Execute the following SQL commands to create a users table and an orders table:
CREATE TABLE users (
id INTEGER PRIMARY KEY,
name TEXT
);
CREATE TABLE orders (
id INTEGER PRIMARY KEY,
user_id INTEGER,
amount REAL,
FOREIGN KEY (user_id) REFERENCES users(id)
);
These commands create two tables:
users: Stores user information with columnsid(primary key) andname.orders: Stores order information with columnsid(primary key),user_id(foreign key referencingusers.id), andamount.
The FOREIGN KEY (user_id) REFERENCES users(id) clause establishes a relationship between the orders table and the users table. It ensures that the user_id in the orders table must exist in the id column of the users table.
Test Foreign Key Constraint
In this step, you will test the foreign key constraint to see how it prevents invalid data from being inserted into the database.
First, insert a user into the users table:
INSERT INTO users (id, name) VALUES (1, 'Alice');
This command inserts a new user with id 1 and name 'Alice' into the users table.
Now, try to insert an order into the orders table with a user_id that does not exist in the users table:
INSERT INTO orders (user_id, amount) VALUES (999, 100.0);
Because foreign key checks are enabled, this command will fail with an error message:
Error: FOREIGN KEY constraint failed
This demonstrates that the foreign key constraint is working correctly, preventing you from creating an order for a non-existent user.
Next, insert a valid order with the existing user_id:
INSERT INTO orders (user_id, amount) VALUES (1, 100.0);
This command will succeed because the user_id 1 exists in the users table.
Perform an Integrity Check
In this step, you will perform an integrity check on your SQLite database to ensure that there are no inconsistencies or errors.
Execute the following command within the SQLite shell:
PRAGMA integrity_check;
This command checks the entire database for any inconsistencies or errors.
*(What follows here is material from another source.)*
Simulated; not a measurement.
{"formula": "SrSnO3", "space_group": "Pnma", "property": "point defect", "of": {"defect": "interstitial H"}, "method": {"name": "r²SCAN supercell at one k-point, searched from several starting structures in PBEsol, corrected for its size, and set against HSE06's band edges", "program": "VASP 6.6.1, with our DFT code for the band edges and the permittivity, and pydefect 0.10.1 for the correction", "known_error": "Hydrogen's levels were 0.07 eV from measured ones on average in eight semiconductors, though in wide gaps it came out deep where a shallow state is also seen; formation energies were 0.5 eV off for Schottky and Frenkel pairs, nearly all in halides, and a like calculation of neutral oxygen vacancies was 0.8 eV off."}, "notes": ["Charges from +1 to −1 were calculated, in a supercell of 80 atoms whose images lie 11.4 Å apart. There, at one mean-value k-point, away from Γ, VASP relaxed eleven defect structures with PBEsol, and then, with r²SCAN, the best at each charge that the defect held. A relaxation stops, often at its first step in the second functional, once it is predicted to gain under 4 meV more in the first or 8 meV in the second, and that gain is counted. One that runs out of steps may have up to 50 meV left. The size correction (after Kumagai and Oba) uses a static permittivity of 14.5 to 17.0 by axis.", "Only its likeliest places were calculated, so a lower one may have been missed. Only the nearest neighbours are listed, so longer bonds may be left out. HSE06 often makes so wide a gap too narrow, by a few tenths of an eV or, in the widest, by over 2 eV, so levels may lie further from one edge or both than is given, and one just inside the true gap may be missed. The edges' error also passes into the formation energies of charged states, and of those with a shallow or localised carrier.", "The remaining notes are on the crystal's structure and ground state.", "The gap in r²SCAN is typically 20 to 30% too narrow, by our tests."], "values": {"host_band_gap_eV": 3.53, "stable_charges": [1, 0], "transition_levels": [{"charges": "+1/0", "above_valence_band_eV": 3.51, "below_conduction_band_eV": 0.02, "kind": "shallow donor"}], "formation_energy_with_fermi_level_at_valence_band_top_eV": {"+1": -1.61, "0": 1.9}, "formation_energy_with_fermi_level_in_mid_gap_eV": 0.15, "growth_for_these_energies": {"favours_the_defect": "most", "chemical_potentials_from_elements_at_0_K_eV": {"H": -0.71}, "in_equilibrium_with": ["H₂ gas at 1000 K and 1 bar"]}}, "structure": {"cell": {"a": 5.73, "b": 8.087, "c": 5.721}, "sites": [["Sr", "4c", 0.0268, 0.25, 0.4944], ["Sn", "4a", 0, 0, 0], ["O", "4c", 0.4865, 0.25, 0.5673], ["O", "8d", 0.2178, 0.5354, 0.7174]], "relaxed_in": "r²SCAN", "starting_structure": "a measured one from the Crystallography Open Database"}, "ground_state": {"method": "r²SCAN", "program": "our DFT code", "energy_above_hull_meV_per_atom": 0, "magnetic_order": "none"}, "notes_on_the_results": {"notes": ["Aligned by the mean electrostatic potential, HSE06's valence-band top lies 0.82 eV below r²SCAN's, and its conduction-band bottom 0.07 eV above r²SCAN's, whose gap is 2.65 eV with the supercell's settings. These values leave out spin–orbit coupling, which hardly changes the ground state's gap. Unless it is said below, a deep level stays put while those edges move, so its depth changes by that edge's shift.", "The level (+1/0) is shallow: no deeper state of its electron was found by a search that began in PBEsol, and a hydrogen-like model with a calculated band mass of 0.36 free-electron masses binds it by roughly 0.02 eV.", "At a charge of +1, it has 1 O at 0.99 Å.", "H₂ is taken as no richer than at 1000 K and 1 bar, and all else is at 0 K. Steam and hydrogen's other gaseous compounds are counted only as solids at 0 K, so in a crystal that hydrogen reduces easily the true formation energy is higher. With the Fermi level less than 1.61 eV above the valence-band top its energy is below zero, so it would form until it had pushed the Fermi level back."]}, "run_times": {"this_property": ["Our DFT code, r²SCAN single point (20 atoms, 36 k-points): 25 s on 4 vCPUs (Intel Xeon Platinum 8259CL).", "Our DFT code, HSE06 single point (20 atoms, 32 k-points): 49 s on 16 vCPUs (AMD EPYC).", "Our DFT code, r²SCAN single point with band energies (20 atoms, 64 k-points, bands at 4 k-points): 11 s on 16 vCPUs (AMD EPYC).", "Our DFT code, r²SCAN DFPT Γ-point phonons, permittivity and Born charges with their ground state (20 atoms, 72 k-points, further k-points of its own for the field's response): 73 s on 16 vCPUs (Intel Xeon).", "pydefect, finite-size charge corrections, 12 runs: 2 to 3 s each on 4 vCPUs, summing to 27 s.", "Its runs, timed or not, include those on the perfect crystal, and any on an element, but not those behind its hull of competing phases."]}}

If the database is healthy, the output will be ok.
Expected Output:
ok
If the database is corrupted, the output will contain error messages indicating the nature and location of the corruption.
Adjust Cache Size and Exit
In this final step, you will adjust the cache size used by SQLite and then exit the SQLite shell.
The cache size determines how much memory SQLite uses to store recently accessed data. Increasing the cache size can improve performance, especially for read-heavy workloads.
Execute the following command to set the cache size to 4MB (4096 KB):
PRAGMA cache_size = 4096;
This command sets the cache size to 4MB for the current database connection.
To verify the cache size, run:
PRAGMA cache_size;
Expected Output:
4096
Finally, exit the SQLite shell:
.exit
This command closes the database connection and returns you to the command line.
Summary
In this lab, you have explored SQLite PRAGMA tuning. You learned how to configure the journal mode for improved performance and reliability, enable foreign key support to enforce data integrity, create tables with foreign key relationships, test foreign key constraints, perform integrity checks to identify database corruption, and adjust the cache size to optimize memory usage. These skills provide a solid foundation for working with SQLite databases effectively.